Count up the lines below where the word "other" shows up, and respond with the number alone.

(EXERCISE DATA begins)

{"compound": "iron diantimonide (FeSb2)", "space_group": "No. 140", "expt.": "FeSb2 (Pnnm): volume 20.94 Å³/atom (diffraction)", "method": "AM05", "average volume per atom [Å^3/atom]": 18.9}
{"compound": "hexagonal tungsten silicide", "expt.": "WSi2 (I4/mmm): volume 13.48 Å³/atom (diffraction)", "method": "PET-OMAD-S (machine-learned potential)", "average volume per atom [Å^3/atom]": 13.3}
{"compound": "Cu2 P1 S4", "space_group": "No. 121", "method": "r2SCAN+D3(BJ)-ATM", "average volume per atom [Å^3/atom]": 18.9}
{"compound": "A15 niobium-three-tin", "space_group": "No. 223", "expt.": "volume 18.33 Å³/atom (diffraction)", "method": "PET-OMat-S (machine-learned potential)", "average volume per atom [Å^3/atom]": 18.9}
{"compound": "AgGaTe2", "space_group": "I-42d", "system": "-1.5% biaxial strain in the (110) plane", "expt.": "unstrained AgGaTe2 (I-42d): volume 29.51 Å³/atom (diffraction)", "method": "GGA-PBEsol", "average volume per atom [Å^3/atom]": 29.3}
{"compound": "Ga6P3SbAs2", "space_group": "Cm", "method": "HSEsol", "average volume per atom [Å^3/atom]": 21.9}
{"compound": "N2 Y3", "space_group": "No. 164", "method": "HSEsol+SOC", "average volume per atom [Å^3/atom]": 17.9}
{"compound": "F1 S1 Zn1", "space_group": "No. 5", "method": "r²SCAN", "average volume per atom [Å^3/atom]": 19.8}
{"compound": "HfO2", "space_group": "C2/m", "expt.": "HfO2 (P21/c): volume 11.53 Å³/atom (diffraction)", "method": "GGA-PBEsol", "average volume per atom [Å^3/atom]": 14.3}
{"compound": "C1 N3 Zr4", "space_group": "No. 166", "system": "at 9 GPa", "method": "r2SCAN+SOC", "average volume per atom [Å^3/atom]": 11.9}
{"compound": "Hg2SnSiAs4", "space_group": "I-4", "method": "r2SCAN+rVV10", "average volume per atom [Å^3/atom]": 25.9}
{"compound": "C6 In1 Lu3 N12", "space_group": "No. 146", "method": "GGA-PBEsol", "average volume per atom [Å^3/atom]": 14.9}
{"compound": "Ti2Mo", "space_group": "Cmcm", "method": "GGA-PBEsol", "average volume per atom [Å^3/atom]": 15.9}
{"compound": "Cd1 P2 Sr2", "space_group": "No. 36", "method": "GGA-PBEsol", "average volume per atom [Å^3/atom]": 26.1}
{"compound": "H", "space_group": "Pa-3", "system": "at 3 GPa", "method": "PET-OMAD-S+D3(BJ) (machine-learned potential)", "average volume per atom [Å^3/atom]": 6.1}
{"compound": "Ba3 Be1 N2 O1", "space_group": "No. 123", "method": "HISS+SOC", "average volume per atom [Å^3/atom]": 20.4}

Simulation summary

Ru5ZnAl7 (P-1), (310) surface by r2SCAN -> surface formation energy 1.91 J/m^2
tetragonal MgCd₂ZnTe₄ (I-4), (103)-oriented surface by r2SCAN -> surface formation energy 0.44 J/m^2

Computed values

## OsCuC5N6O [I4mm]
PBEsol+SOC results
net spin moment: 0.07 μB per atom

## Ba3FeTa2O9 [P-3m1], +3% biaxial strain in the (0001) plane
r²SCAN+rVV10 results
net spin moment: 0.27 μB per atom

## Fe3CoPdMn [P3m1], at 20 GPa
vdW-DF2 results
net spin moment: 2.09 μB per atom

## Fe6SiN2 [P-31m], at 15 GPa
optB86b-vdW results
net spin moment: 0.81 μB per atom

When FePtB2 (Imma) is calculated with PBE, the magnetization M is 0.17 μ_B/atom.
First-principles data

SCAN+rVV10 predicts that the S_Se defect in CrSeI (P21/m) (1 in 8) has a calculated width of the largest electronic gap close to E_F of 1.163 eV and a calculated gap between the highest occupied and lowest unoccupied levels of 1.163 eV.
Computed values

DFT (PBEsol) gives orthorhombic TiWCo6Al4 intermetallic [Pmmm] a V/N of 11.9 A^3/atom. MACE-MPA-0 (machine-learned potential) gives monoclinic OS3Si2 [C2] a V/N of 21.6 A^3/atom. PET-OMAD-S (machine-learned potential) gives monoclinic BaBiGePt2 [P2_1/m] a V/N of 22.8 A^3/atom. r2SCAN meta-GGA predicts that MgIn2As2 [P63/mmc] has a V/N of 24.9 A^3/atom. LDA+SOC gives orthorhombic Cu5Hg2Ga intermetallic [Fmmm] a V/N of 13.4 A^3/atom. DFT (PBEsol) gives tetragonal C3Ge4Si [I-42m] a V/N of 14.1 A^3/atom. DFT (PBEsol) gives Co3Ni2AgAl15 [Cm] a V/N of 14.2 A^3/atom. DFT (PBEsol) gives hexagonal Ti2Al intermetallic [P6_3/mmc] a V/N of 16.1 A^3/atom. DFT (PBEsol) predicts that Ga2BN2P [Imm2] has a V/N of 11.5 A^3/atom. PET-OMat-S (machine-learned potential) gives MnRhCoSi [F-43m] a V/N of 12.4 A^3/atom. Experimentally, TiO2 (P42/mnm) has a volume of 10.41 Å³/atom (diffraction). SevenNet-l3i5+D3(BJ) (machine-learned potential) predicts that titanium dioxide-II has a V/N of 10.3 A^3/atom. PET-OMAD-S (machine-learned potential) predicts that ZrOsAs [P-62m] has a V/N of 16.3 A^3/atom. mBEEF predicts that tetragonal tantalum nickel platinum silicide Ta2NiPtSi2 [P-4m2] has a V/N of 15.9 A^3/atom. DFT (PBEsol) predicts that monoclinic C2N2S3Sc8Se [C2/m] has a V/N of 14.6 A^3/atom. In the lab, BiNbO4 (P-1) shows a volume of 13.55 Å³/atom (diffraction). SevenNet-0 (machine-learned potential) gives BiNbO4 [Cmc21] a V/N of 14.6 A^3/atom. Experiment gives AgGaSe2 (I-42d) a volume of 24.42 Å³/atom (diffraction). r2SCAN meta-GGA predicts that chalcopyrite silver gallium selenide [I-42d] has a V/N of 24.9 A^3/atom. HSE06 hybrid DFT gives orthorhombic BiCPbSc4 [Cmcm] a V/N of 21.6 A^3/atom. HSE06 hybrid DFT gives monoclinic Nb4WAl intermetallic [C2/m] a V/N of 17.3 A^3/atom. DFT (PBEsol) gives monoclinic cesium thallium gallium oxide Cs3Tl2GaO6 [C2/m] a V/N of 16.7 A^3/atom. rev-vdW-DF2 predicts that tetragonal Ag4Bi3O4S4Sb [I4mm] has a V/N of 17.6 A^3/atom. MACE-MPA-0 (machine-learned potential) predicts that zinc-blende tin carbide [F-43m] has a V/N of 16.1 A^3/atom. MACE-MPA-0 (machine-learned potential) gives tetragonal potassium gold sulfide KAuS2 [P4/mbm] a V/N of 26.8 A^3/atom. r2SCAN meta-GGA predicts that CoMnVS4 [Cm] (remark: doubtful) has a V/N of 15.7 A^3/atom. Stillinger-Weber (force field) gives monoclinic CdHg2S4Se6Zn7 [Cm] a V/N of 23.0 A^3/atom. r2SCAN meta-GGA gives monoclinic Ba3SrAu4Sn2 intermetallic [C2] a V/N of 29.8 A^3/atom. rev-vdW-DF2 predicts that HfZr2S5Te [P1] has a V/N of 24.1 A^3/atom. r2SCAN meta-GGA predicts that monoclinic Pt8Bi intermetallic [C2/m] has a V/N of 16.3 A^3/atom. DFT (PBEsol) gives tetragonal ClI5Rb2W [I4mm] a V/N of 37.0 A^3/atom. When GeO2 (P42/mnm) is measured, the volume is 9.20 Å³/atom (diffraction). r2SCAN meta-GGA predicts that cristobalite-type germanium dioxide [P4_12_12] has a V/N of 14.7 A^3/atom. Hartree-Fock gives tetragonal hafnium zirconium tin oxide HfZr2SnO8 [P-42m] a V/N of 11.2 A^3/atom. r2SCAN+rVV10+SOC gives monoclinic magnesium mercury sulfide MgHg2S3 [Cm] a V/N of 24.3 A^3/atom. r2SCAN meta-GGA gives orthorhombic Ca3Zn9InGa2 intermetallic [Fmm2] a V/N of 19.4 A^3/atom.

{"formula": "MgCuGe", "sg": "P4/nmm", "case": "wavelength: 300, thickness: 10", "xc": "GGA-PBEsol", "polarization contrast in reflectance at 300 nm [points]": 4}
First-principles data

[PBEsol] Al5 In1 P1 Sb5 (space group P3m1), in the unit cell of InGa5PSb5: bulk modulus K = 59 GPa
[r2SCAN+D3(BJ)] Ge1 Mg1 N2 (space group R-3m), -0.5% [1-100] uniaxial strain: volume per atom = 9 A^3/atom
[SevenNet-l3i5 (machine-learned potential)] Cd2 Ru1 Zr6 (space group P-62m): elastic modulus C44 = 20.12 GPa, Voigt-Reuss-Hill Poisson ratio ν_VRH = 0.437, longitudinal sound velocity vl (polycrystalline) = 3.529 km s⁻¹, transverse acoustic velocity vT in polycrystalline form = 1.178 km s⁻¹, θD^el = 142.6 K
[optB88-vdW] Re2 S4 Se2 Ti1 (space group P3m1), at 4 gigapascals: calculated energy band gap = 0.0 eV
[rVV10] C7H7NO3S (space group P-1), at 4 GPa: volume per atom = 8 A^3/atom; vs experiment: C7H7NO3S (P-1) at ambient pressure: volume = 10.10 Å³/atom (120 K, diffraction)
[SCAN] Ga3 Mn1 Y2 Zn4 (space group P-4m2): net spin moment = 0.4 μB per atom
[r2SCAN] CdHgZn2Te4 (space group Amm2), Cm order with 46% unlike pairs: effective mass of electrons = 0.07 mₑ
[HSE06] Ag2 Ba1 Ge1 S1 Se3 (space group Cm), under uniaxial strain of -2.25% in the [100] direction, other dimensions fixed: calculated energy band gap = 1.1 eV
[MS1] Pd1 Sn4 (space group Ccce), +3% [100] uniaxial strain (remark: doubtful: the cell may not be fully relaxed): volume per atom = 24 A^3/atom; vs experiment: unstrained Pd1 Sn4 (Ccce): volume = 23.55 Å³/atom (diffraction)
[TASK] Hf3 S4 Se4 Ti1 (space group P-3m1): calculated energy band gap = 0.4 eV
[PBEsol] Cu2MnTiS4 (space group Fmm2): effective mass of electrons = 0.74 mₑ
[PET-OMat-S (machine-learned potential)] Nb6AlGaC2 (space group Amm2), +1% biaxial strain in the (010) plane: volume per atom = 15 A^3/atom
[mBEEF] Ag2 Pd5 Te1 (space group I4mm), under uniaxial strain of +2.4% in the [001] direction, other dimensions fixed: mean density of states in a window of roughly ±0.2 eV centred on EF = 0.452 states/eV per atom
[r2SCAN+rVV10] Pt1 S8 Sn2 V1 (space group P2/m), -1.2% [100] uniaxial strain: volume per atom = 21 A^3/atom
[BEEF-vdW] B4 Co3 Fe4 Pd1 (space group Amm2), [100]–[010] shear strain: +3.6%: net spin moment = 0.9 μB per atom
[PBEsol] monoclinic BaBiO3 (space group C2/m): shortest Bi–X distance (X any atom) = 2.138 angstrom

(EXERCISE DATA ends)

_ANSWER FOR THIS EXERCISE:_ 2